When a csv file is uploaded on my s3 bucket, my lambda will be triggered to insert my data into DynamoDB. I need a stream because the file is too large to be downloaded as full object.

const batchWrite = async (clientDynamoDB, itemsToProcess) => {
    const ri = {};
    ri[TABLE_DYNAMO] = itemsToProcess.map((itm) => toPutRequest(itm));
    const params = { RequestItems: ri };
    await clientDynamoDB.batchWriteItem(params).promise();
};

function runStreamPromiseAsync(stream, clientDynamoDB) {
    return new Promise((resolve, reject) => {
        const sizeChunk = 25;
        let itemsToProcess = [];

        stream
            .pipe(fastCsv.parse({headers: Object.keys(schemaGeData), trim: true}))
            .on("data", (row) => {
                stream.pause();
                itemsToProcess.push(row);

                if (itemsToProcess.length === sizeChunk) {
                    batchWrite(clientDynamoDB, itemsToProcess).finally(() => {
                        stream.resume();
                    });
                    itemsToProcess = [];
                }
            })
            .on("error", (err) => {
                console.log(err);
                reject("Error");
            })
            .on("end", () => {
                stream.pause();
                console.log("end");
                batchWrite(clientDynamoDB, itemsToProcess).finally(() => {
                    resolve("OK");
                });
            });
    });
}

module.exports.main = async (event, context, callback) => {

    context.callbackWaitsForEmptyEventLoop = false;

    const AWS = require('aws-sdk');
    const s3 = new AWS.S3();

    const object = event.Records[0].s3;
    const bucket = object.bucket.name;
    const file = object.object.key;

    const agent = new https.Agent({
        keepAlive: true
    });
    const client = new AWS.DynamoDB({
        httpOptions: {
            agent
        }
    });

    try {
        //get Stream csv data
        const stream = s3
            .getObject({
                Bucket: bucket,
                Key: file
            })
            .createReadStream()
            .on('error', (e) => {
                console.log(e);
            });

        await runStreamPromiseAsync(stream, client);
    } catch (e) {
        console.log(e);
    }
};

When my file is 1000 lines everything is inserted but when I have 5000 lines, my function insert only around 3000 lines and this number is random... Sometimes more sometimes less..

So I'd like to understand what am I missing here ?

I also read this article but to be honest even if you pause the second stream, the first one is still running.. So if someone have any ideas on how to do this, it would be greatly appreciated !

Thanks


Solution

  • I found out why It was not fully processed, it's because the callback of batchWriteItem can return unprocess Items. So I change the function batchWrite and also the runPromiseStreamAsync a little bit because i might not have all the items processed from itemsToProcess.

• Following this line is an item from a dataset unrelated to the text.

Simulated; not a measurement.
{"formula": "ScNiSn2", "space_group": "Cmcm", "property": "orbital make-up of the electronic states", "method": {"name": "r²SCAN, with Löwdin's projections of the states", "program": "our DFT code", "known_error": "In our tests on 61 crystals, our DFT code and VASP agreed within 0.05 eV on a centre and 1 point on a share nine times in ten, but another choice of orbitals often changes a share by 10 to 60% of itself, and typically moves a centre by 0.1 eV, or by 0.3 for an early metal's d and 0.7 for a metal's p."}, "notes": ["Our DFT code projects the states on free atoms' orbitals, made orthogonal by Löwdin's method, and our own script averages over energy, so counts and shares are approximate.", "A shell's centre is the mean energy of the middle 80% of its filled states, over all its element's atoms, and its marks are the means around their 10% and 90% points. Its count includes its share of the bonds, so a formally empty shell has one too.", "Energies are from the Fermi level, and states are counted down to −12 eV, or −17 for Sc 3d, Sn 5s and Sn 5p. A shell may have gaps between its marks, so its centre is a mean and needn't be a level. Weight in a distant band can pull a mark far out, and the centre too.", "Densities of states are of both spins, and are converged to about 5%, except beside narrow peaks and in dips. Those at the Fermi level are averaged over about 0.1 eV, so beside a steep edge they take in its tail.", "The rest of the states lies in shells that aren't named, such as most elements' outer s, or in no orbital, as between the atoms. Most metals' empty p shells aren't projected on, so their neighbours' counts and shares take in part of that weight.", "The d shell of Sc is wide enough to take in part of the neighbours' states, so its weight in the filled states and at the Fermi level can be too high.", "These states are calculated without spin–orbit coupling, which would split Sn 5p.", "The remaining notes are on the crystal's structure and ground state.", "r²SCAN puts grey tin, the reference for Sn, about 0.1 eV per atom too far below white tin, the metal (against the real difference in Mehl et al., arXiv:2010.07168). So a metal's formation energy can be about 0.1 eV too high for each Sn atom, as our fit to measured intermetallics also finds, with a wide scatter. That changes its energy above the hull only where elemental Sn is a competing phase."], "values": {"filled_shells": {"Sc 3d": {"electrons_per_atom": 1.9, "centre_eV": -2.07, "lower_mark_eV": -6.1, "upper_mark_eV": -0.3}, "Ni 3d": {"electrons_per_atom": 9.0, "centre_eV": -2.24, "lower_mark_eV": -3.4, "upper_mark_eV": -1.2}, "Sn 5s": {"electrons_per_atom": 1.4, "centre_eV": -8.06, "lower_mark_eV": -10.6, "upper_mark_eV": -3.1}, "Sn 5p": {"electrons_per_atom": 2.9, "centre_eV": -3.77, "lower_mark_eV": -7.8, "upper_mark_eV": -1.2}}, "states_at_the_fermi_level_per_eV_per_atom": 0.44, "mean_states_per_eV_per_atom_in_ranges_from_the_fermi_level": {"−1.5 to 0 eV": 0.5, "−0.3 to 0 eV": 0.46, "0 to 0.3 eV": 0.45, "0 to 1.5 eV": 0.68}, "shares_at_the_fermi_level_percent": {"Sc 3d": 45, "Sn 5p": 23, "Ni 3d": 22, "Sn 5s": 4, "the rest": 6}, "states_at_the_fermi_level_per_eV_per_atom_of_its_element": {"Sc 3d": 0.79, "Ni 3d": 0.38, "Sn 5s": 0.038, "Sn 5p": 0.2}}, "structure": {"cell": {"a": 4.131, "b": 10.841, "c": 6.965}, "sites": [["Sc", "4c", 0, 0.0674, 0.25], ["Ni", "4c", 0, 0.8079, 0.25], ["Sn", "8f", 0, 0.3617, 0.0364]], "relaxed_in": "r²SCAN", "starting_structure": "a calculated one from the Alexandria database"}, "ground_state": {"method": "r²SCAN", "program": "our DFT code", "energy_above_hull_meV_per_atom": 82, "magnetic_order": "none"}, "notes_on_the_results": {"notes": ["Within 1.5 eV of the Fermi level the density of states, per eV and atom and averaged over about 0.1 eV, is highest (1.00) at +1.40 eV. Within 1.5 eV of the Fermi level it is lowest (0.42) at −1.05 eV."]}, "run_times": {"this_property": ["Our DFT code, r²SCAN single point with density of states (8 atoms, 405 k-points, 2,890-point k-mesh for the density of states): 76 s on 16 vCPUs (Intel Xeon)."]}}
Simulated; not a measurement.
{"formula": "InGa4Sb5", "space_group": "R3m", "property": "Pockels effect", "method": {"name": "r²SCAN perturbation theory for χ⁽²⁾, the Raman tensors and the Born charges, and r²SCAN+rVV10 finite displacements for the vibrations at Γ, in a clamped cell at 0 K and at low optical frequency", "program": "The DFT code, with our own scripts for combining those by Veithen, Gonze and Ghosez's formula", "known_error": "The error of these figures isn't known, since our tests against measurement counted no such run."}, "notes": ["The remaining notes are on the crystal's structure and ground state.", "With spin–orbit coupling a gap in r²SCAN+rVV10 is usually too narrow, so it needn't be nearer the real one than the gap without."], "caution": "Some of these results are doubtful; see the notes after them.", "structure": {"cell": {"a": 4.373, "c": 53.734}, "sites": [["In", "3a", 0, 0, 0], ["Ga", "3a", 0, 0, 0.1988], ["Ga", "3a", 0, 0, 0.4017], ["Ga", "3a", 0, 0, 0.5973], ["Ga", "3a", 0, 0, 0.8002], ["Sb", "3a", 0, 0, 0.0523], ["Sb", "3a", 0, 0, 0.248], ["Sb", "3a", 0, 0, 0.4509], ["Sb", "3a", 0, 0, 0.6463], ["Sb", "3a", 0, 0, 0.8495]], "relaxed_in": "r²SCAN+rVV10", "starting_structure": "a calculated one from the Materials Project"}, "values": {"largest_r_pm_per_V": null, "largest_n3r_pm_per_V": null, "largest_n3r_over_the_permittivity_along_the_field_pm_per_V": null}, "ground_state": {"method": "r²SCAN+rVV10", "program": "dft", "energy_above_hull_meV_per_atom": 15, "magnetic_order": "none"}, "notes_on_the_results": {"notes": ["This run failed a check, so its figures are only in these notes, as calculated, and aren't given as values. In r²SCAN+rVV10 the gap is only 0.13 eV, under our limit of 0.3 eV, below which a response of third order may be far off. In r²SCAN+rVV10 the least direct gap is only 0.13 eV, under our limit of 0.7 eV, below which a response of third order depends strongly on the gap, and may not be converged. In r²SCAN+rVV10 the least direct gap is only 0.13 eV, under our limit of 0.3 eV, below which the response to a field may not be converged.", "The electrons' response keeps r²SCAN's own gap, which is about 0.1 eV on its k-mesh, though a mesh can miss the band edges. The cell is clamped, as above its acoustic resonances, so the part that a piezoelectric strain adds is left out.", "r in pm/V, with its electrons' and its ions' parts in brackets, and x along a and z along c: r₃₃ = −8.30 (−10.1, +1.84), r₅₁ = +4.98 (+6.28, −1.30), r₁₃ = +3.83 (+5.95, −2.12), r₂₂ = +3.38 (+6.23, −2.85), and symmetry gives the rest.", "The largest coefficient for any polarisation of the light and direction of the field is 8.30 pm/V, for light polarised along c and a field along c. The clamped permittivity along that field is 17.1.", "Of that coefficient, taken as positive, the electrons give +10.1 pm/V and the ions −1.84. The ions' largest parts come from the vibrations at 224 cm⁻¹ (−1.01 pm/V, with its kinetic energy 65% on Ga and 35% on Sb) and 217 cm⁻¹ (−0.79 pm/V, with 65% on Ga and 32% on Sb).", "The electrons' refractive index n at low frequency is 4.088 for light polarised across c and 3.981 along it. A field E changes the refractive index n by −n³rE/2.", "The product n³r reaches 524 pm/V, for about the same light and field as r.", "The ratio of n³r to the clamped permittivity along the field reaches 30.6 pm/V, for about the same light and field as r.", "Spin–orbit coupling, which this response leaves out, closes the crystal's calculated gap, and if it closes the real one these values don't hold.", "The remaining notes are on the crystal's structure and ground state.", "In r²SCAN+rVV10, a gap as narrow as this crystal's is often half the real one, or less."]}, "run_times": {"this_property": ["r²SCAN DFPT Raman tensors and χ⁽²⁾ with their ground state (10 atoms, 49 k-points, 784-point k-mesh for the density and further k-points of its own for the field's response): 29 min on 16 vCPUs (AMD EPYC).", "r²SCAN+rVV10 finite-difference Γ-point phonons with their ground state (10 atoms, 169 k-points): 87 s on 16 vCPUs (AMD EPYC).", "r²SCAN DFPT permittivity and Born charges with their ground state (10 atoms, 169 k-points, 361-point k-mesh for the density and further k-points of its own for the field's response): 4.3 min on 16 vCPUs (AMD EPYC).", "Together these used 9.2 vCPU-hours."]}}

    Anyway here is the full code :

    const batchWrite = (client, itemsToProcess) => {
        const ri = {};
        ri[TABLE_DYNAMO] = itemsToProcess.map((itm) => toPutRequest(itm));
        const items = { RequestItems: ri };
        const processItemsCallback = function(err, data) {
            return new Promise((resolve, reject) => {
                if(!data || data.length === 0){
                    return resolve();
                }
                if(err){
                    return reject(err);
                }
                let params = {};
                params.RequestItems = data.UnprocessedItems;
                return client.batchWriteItem(params, processItemsCallback);
            });
        };
        return client.batchWriteItem(items, processItemsCallback );
    };
    
    function runStreamPromiseAsync(stream, clientDynamoDB) {
        return new Promise((resolve, reject) => {
            const sizeChunk = 25;
            let itemsToProcess = [];
            let arrayPromise = [];
    
            stream
                .pipe(fastCsv.parse({headers: Object.keys(schemaGeData), trim: true}))
                .on("error", (err) => {
                    console.log(err);
                    reject("Error");
                })
                .on('data', data => {
                    itemsToProcess.push(data);
                    if(itemsToProcess.length === sizeChunk){
                        arrayPromise.push(batchWrite(clientDynamoDB, itemsToProcess));
                        itemsToProcess = [];
                    }
                })
                .on('end', () => {
                    if(itemsToProcess.length !== 0){
                        arrayPromise.push(batchWrite(clientDynamoDB, itemsToProcess));
                    }
                    resolve(Promise.all(arrayPromise).catch(e => {
                        reject(e)
                    }));
                });
        });
    }